2022-05-04 Thread Matthias Welwarsky
Magnus, Attila, Bob,

thanks again for the inspirational posts, truly appreciated.

However. I'm looking for something reasonably simple just for the purpose of 
GPSDO simulation. Here, most of the finer details of noise are not very 
relevant. I don't really care for PSD, for example. What I'm looking for is a 
tool that can produce a phase vector that just resembles what a real 
oscillator is doing, looking from afar, with a little squinting. For example:

synth_osc(N, -1e-8, 2.5e-11, 2e-11, 0, 0);

This gives me a vector that, as far as Allan deviation is concerned, looks 
remarkably like an LPRO-101. With some other parameters I can produce a 
credible resemblance to a PRS10. Add a bit of temperature wiggle and it's 
enough to run it through the simulator and tune parameters. The finer details 
are anyway completely lost on a GPSDO. Reaction to transients, especially from 
GPS, are much more interesting, which is why the logical next step is to 
produce a GPS (or GNSS) phase vector that can be parametrized and spiked with 
some oddities to see how different control loop parameters influence the 
output. But for that I don't have an immediate need, the GPS data files on 
Leapsecond.com are enough for now.

Regards,
Matthias

On Dienstag, 3. Mai 2022 22:08:49 CEST Magnus Danielson via time-nuts wrote:
> Dear Matthias,
> 
> On 2022-05-03 10:57, Matthias Welwarsky wrote:
> > Dear all,
> > 
> > thanks for your kind comments, corrections and suggestions. Please forgive
> > if I don't reply to all of your comments individually. Summary response
> > follows:
> > 
> > Attila - yes, I realize temperature dependence is one key parameter. I
> > model this meanwhile as a frequency shift over time.
> > 
> > Bob - I agree in principle, real world data is a good reality check for
> > any
> > model, but there are only so few datasets available and most of the time
> > they don't contain associated environmental data. You get a mix of
> > effects without any chance to isolate them.
> 
> Environmental effects tends to be recognizeable by their periodic
> behavior, i.e. period of the day and the period of the heating/AC. Real
> oscillator data tends to be quite relevant as you can simulate what it
> would mean to lock that oscillator up. TvB made a simulator on those
> grounds. Good exercise.
> 
> > Magnus, Jim - thanks a lot. Your post encouraged me to look especially
> > into
> > flicker noise an how to generate it in the time domain. I now use randn()
> > and a low-pass filter.

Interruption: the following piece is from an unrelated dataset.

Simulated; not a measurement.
{"formula": "Au6Ga2Al", "space_group": "P-62m", "property": "relaxed structure and formation energy", "method": {"name": "r²SCAN", "program": "dft", "known_error": "On alloys and other crystals with few anions or none in our tests, it missed measured formation enthalpies by 0.05 eV per atom and volumes by 1.5% on average. Its competing phases and elements may have used any of our builds. Put on one zero, their energies agreed within 0.13 meV per atom in nine of ten, but about one magnetic run in fifty ended in another state."}, "notes": ["DFT took every step of the relaxation. No distortion of lower symmetry was looked for, except any that an order of spins or orbitals brings, so the crystal may be unstable against one.", "The values with spin–orbit coupling rest on a further run, with no atom moved. All the others leave it out.", "The hull is built from a list of measured and predicted phases of these elements, in the same method. Most of those were relaxed by a learned potential and then loosely by DFT, which in a few left the potential's cell as it was.", "In our tests the cohesive energies of 22 transition metals missed by 0.4 eV per atom on average, and a compound carries its elements' errors in proportion.", "The states at the Fermi level are averaged over about 0.1 eV.", "A label such as Au1 counts that element's sites, in the structure's order.", "The formation energy is relative to fcc Au, α-Ga and fcc Al.", "Our list of phases has no other structure of this formula, so none was compared."], "caution": "Some of these results are doubtful; see the notes after them.", "structure": {"cell": {"a": 6.759, "c": 3.977}, "sites": [["Au", "3f", 0.2576, 0, 0], ["Au", "3g", 0.6027, 0, 0.5], ["Ga", "2c", "1/3", "2/3", 0], ["Al", "1b", 0, 0, 0.5]], "relaxed_in": "r²SCAN", "before_relaxation": {"source": "a calculated one from the Alexandria database", "space_group": "P-62m", "cell": {"a": 6.854, "c": 3.989}, "sites": [["Au", "3f", 0.2563, 0, 0], ["Au", "3g", 0.6018, 0, 0.5], ["Ga", "2c", "1/3", "2/3", 0], ["Al", "1b", 0, 0, 0.5]]}}, "values": {"formation_energy_eV_per_atom": -0.122, "energy_above_hull_meV_per_atom": 95, "cohesive_energy_eV_per_atom": 3.43, "band_gap_eV": 0.0, "states_at_fermi_level_per_eV_per_atom": 0.28, "unenhanced_sommerfeld_coefficient_mJ_per_K2_per_mol_of_atoms": 0.66, "density_g_per_cm3": 14.23, "volume_Å3_per_atom": 17.48, "magnetic_order": "none", "formation_energy_with_spin_orbit_eV_per_atom": -0.123, "band_gap_with_spin_orbit_eV": 0.0, "states_at_fermi_level_with_spin_orbit_per_eV_per_atom": 0.29, "dimensions_of_bonding": 3, "is_polar": false, "nearest_neighbours_Å": {"Au–Ga": 2.55, "Au–Al": 2.64}, "neighbours": {"Au1": "2 Ga at 2.55 Å, 2 Al at 2.64 Å and 8 Au (2 at 3.02, 2 at 3.06 and 4 at 3.09 Å) [distorted cuboctahedron]", "Au2": "1 Al at 2.68 Å, 4 Ga at 2.87 Å and 6 Au (2 at 3.06 and 4 at 3.09 Å)", "Ga": "9 Au (3 at 2.55 and 6 at 2.87 Å) [tricapped trigonal prism]", "Al": "9 Au (6 at 2.64 and 3 at 2.68 Å) [tricapped trigonal prism]"}, "shortest_distances_of_other_pairs_Å": {"Ga–Ga": 3.9, "Al–Al": 3.98}, "lowest_mixture_of_other_formulas": [{"formula": "Au3Ga2", "space_group": "Pnma", "share_of_atoms": 0.556, "formation_energy_eV_per_atom": -0.187, "structure_is_from": "Alexandria"}, {"formula": "Au8Al3", "space_group": "R-3c", "share_of_atoms": 0.306, "formation_energy_eV_per_atom": -0.274, "structure_is_from": "the Materials Project"}, {"formula": "Au4Al", "space_group": "P2_13", "share_of_atoms": 0.139, "formation_energy_eV_per_atom": -0.212, "structure_is_from": "the Materials Project"}], "energy_above_that_mixture_meV_per_atom": 95, "lower_form_from_a_second_start": {"space_group": "P-62m", "cell": {"a": 7.818, "c": 2.881}, "sites": [["Au", "3f", 0.2787, 0, 0], ["Au", "3g", 0.6102, 0, 0.5], ["Ga", "2c", "1/3", "2/3", 0], ["Al", "1b", 0, 0, 0.5]]}}, "notes_on_the_results": {"notes": ["Started from a learned potential's guess instead, DFT relaxes the crystal into another form, with space group P-62m and 16.94 Å³ per atom, which is 19 meV per atom lower, and which the energy above the hull doesn't count.", "Neighbours in that form: Au1 has 2 Al at 2.61 Å, 2 Ga at 2.84 Å and 8 Au (2 at 2.88, 2 at 2.97 and 4 at 3.08 Å) [anticuboctahedron]. Au2 has 4 Ga at 2.81 Å, 8 Au (2 at 2.88, 2 at 2.97 and 4 at 3.08 Å) and 1 Al at 3.05 Å. Ga has 9 Au (6 at 2.81 and 3 at 2.84 Å) and 2 Ga at 2.88 Å. Al has 9 Au (6 at 2.61 and 3 at 3.05 Å) and 2 Al at 2.88 Å.", "The other values and the later notes are of the crystal, and not of that form.", "No lower state came from starting with parallel spins."]}, "run_times": {"relaxation_and_ground_state": ["The learned potential PET-MAD, first guess at the structure, which DFT may not use (9 atoms): 11 s on 4 vCPUs (AMD EPYC).", "r²SCAN single point, 10 runs (9 atoms): from 11 s (243 k-points, light settings) to 35 s (832 k-points) on 4 vCPUs (Intel Xeon), summing to 3.4 min.", "r²SCAN relaxation, 4 runs (9 atoms): from 15 s (112 k-points, 5 steps) to 40 s (325 k-points, 7 steps) on 4 vCPUs (Intel Xeon), summing to 2.1 min.", "r²SCAN relaxation (9 atoms, 832 k-points, 5 steps): 37 s on 16 vCPUs (Intel Xeon).", "r²SCAN single point with band energies (9 atoms, 360 k-points, bands at 144 k-points): 22 s on 16 vCPUs (Intel Xeon).", "r²SCAN single point with density of states (9 atoms, 200 k-points, 1,600-point k-mesh for the density of states): 37 s on 4 vCPUs (Intel Xeon).", "r²SCAN+SOC single point with density of states (9 atoms, 200 k-points, 1,600-point k-mesh for the density of states): 51 s on 16 vCPUs (Intel Xeon).", "Together these used 55 vCPU-minutes."]}}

Also, I think I understood now how to create phase
> > vs frequency noise.
> 
> Happy to get you up to speed on that.
> 
> One particular name to check out articles for is Charles "Chuck"
> Greenhall, JPL.
> 
> For early work, also look att James "Jim" Barnes, NBS (later named NIST).
> 
> Both these fine gentlement is recommended reading almost anything they
> write on the topic actually.
> 
> > I've some Timelab screenshots attached, ADEV and frequency plot of a data
> > set I generated with the following matlab function, plus some temperature
> > response modeled outside of this function.
> > 
> > function [phase] = synth_osc(samples,da,wpn,wfn,fpn,ffn)
> > 
> > # low-pass butterworth filter for 1/f noise generator
> > [b,a] = butter(1, 0.1);
> 
> Notice that 1/f is power-spectrum density, straight filter will give you
> 1/f^2 in power-spectrum, just as an integration slope.
> 
> One approach to flicker filter is an IIR filter with the weighing of
> 1/sqrt(n+1) where n is tap index, and feed it normal noise. You need to
> "flush out" state before you use it so you have a long history to help
> shaping. For a 1024 sample series, I do 2048 samples and only use the
> last 1024. Efficient? No. Quick-and-dirty? Yes.
> 
> The pole/zero type of filters of Barnes let you synthesize an 1/f slope
> by balancing the properties. How dense and thus how small ripples you
> get, you decide. Greenhall made the point of recording the state, and
> provides BASIC code that calculate the state rather than run an infinite
> sequence to let the initial state converge to the 1/f state.
> 
> Greenhall published an article illustrating a whole range of methods to
> do it. He wrote the simulation code to be used in JPL for their clock
> development.
> 
> Flicker noise is indeed picky.
> 
> Cheers,
> Magnus
> 
> > # aging
> > phase = (((1:samples)/86400).^2)*da;
> > # white phase noise
> > phase += (randn(1, samples))*wpn;
> > # white frequency noise
> > phase += cumsum(randn(1, samples))*wfn;
> > # 1/f phase noise
> > phase += filter(b,a,randn(1,samples))*fpn;
> > # 1/f frequency noise
> > phase += cumsum(filter(b,a,randn(1,samples))*ffn);
> > 
> > end
> > 
> > osc = synth_osc(40, -50e-6, 5e-11, 1e-11, 5e-11, 5e-11);
> > 
> > Thanks.
> > 
> > On Montag, 2. Mai 2022 17:12:47 CEST Matthias Welwarsky wrote:
> >> Dear all,
> >> 
> >> I'm trying to come up with a reasonably simple model for an OCXO that I
> >> can
> >> 

[time-nuts] Re: Simple simulation model for an OCXO?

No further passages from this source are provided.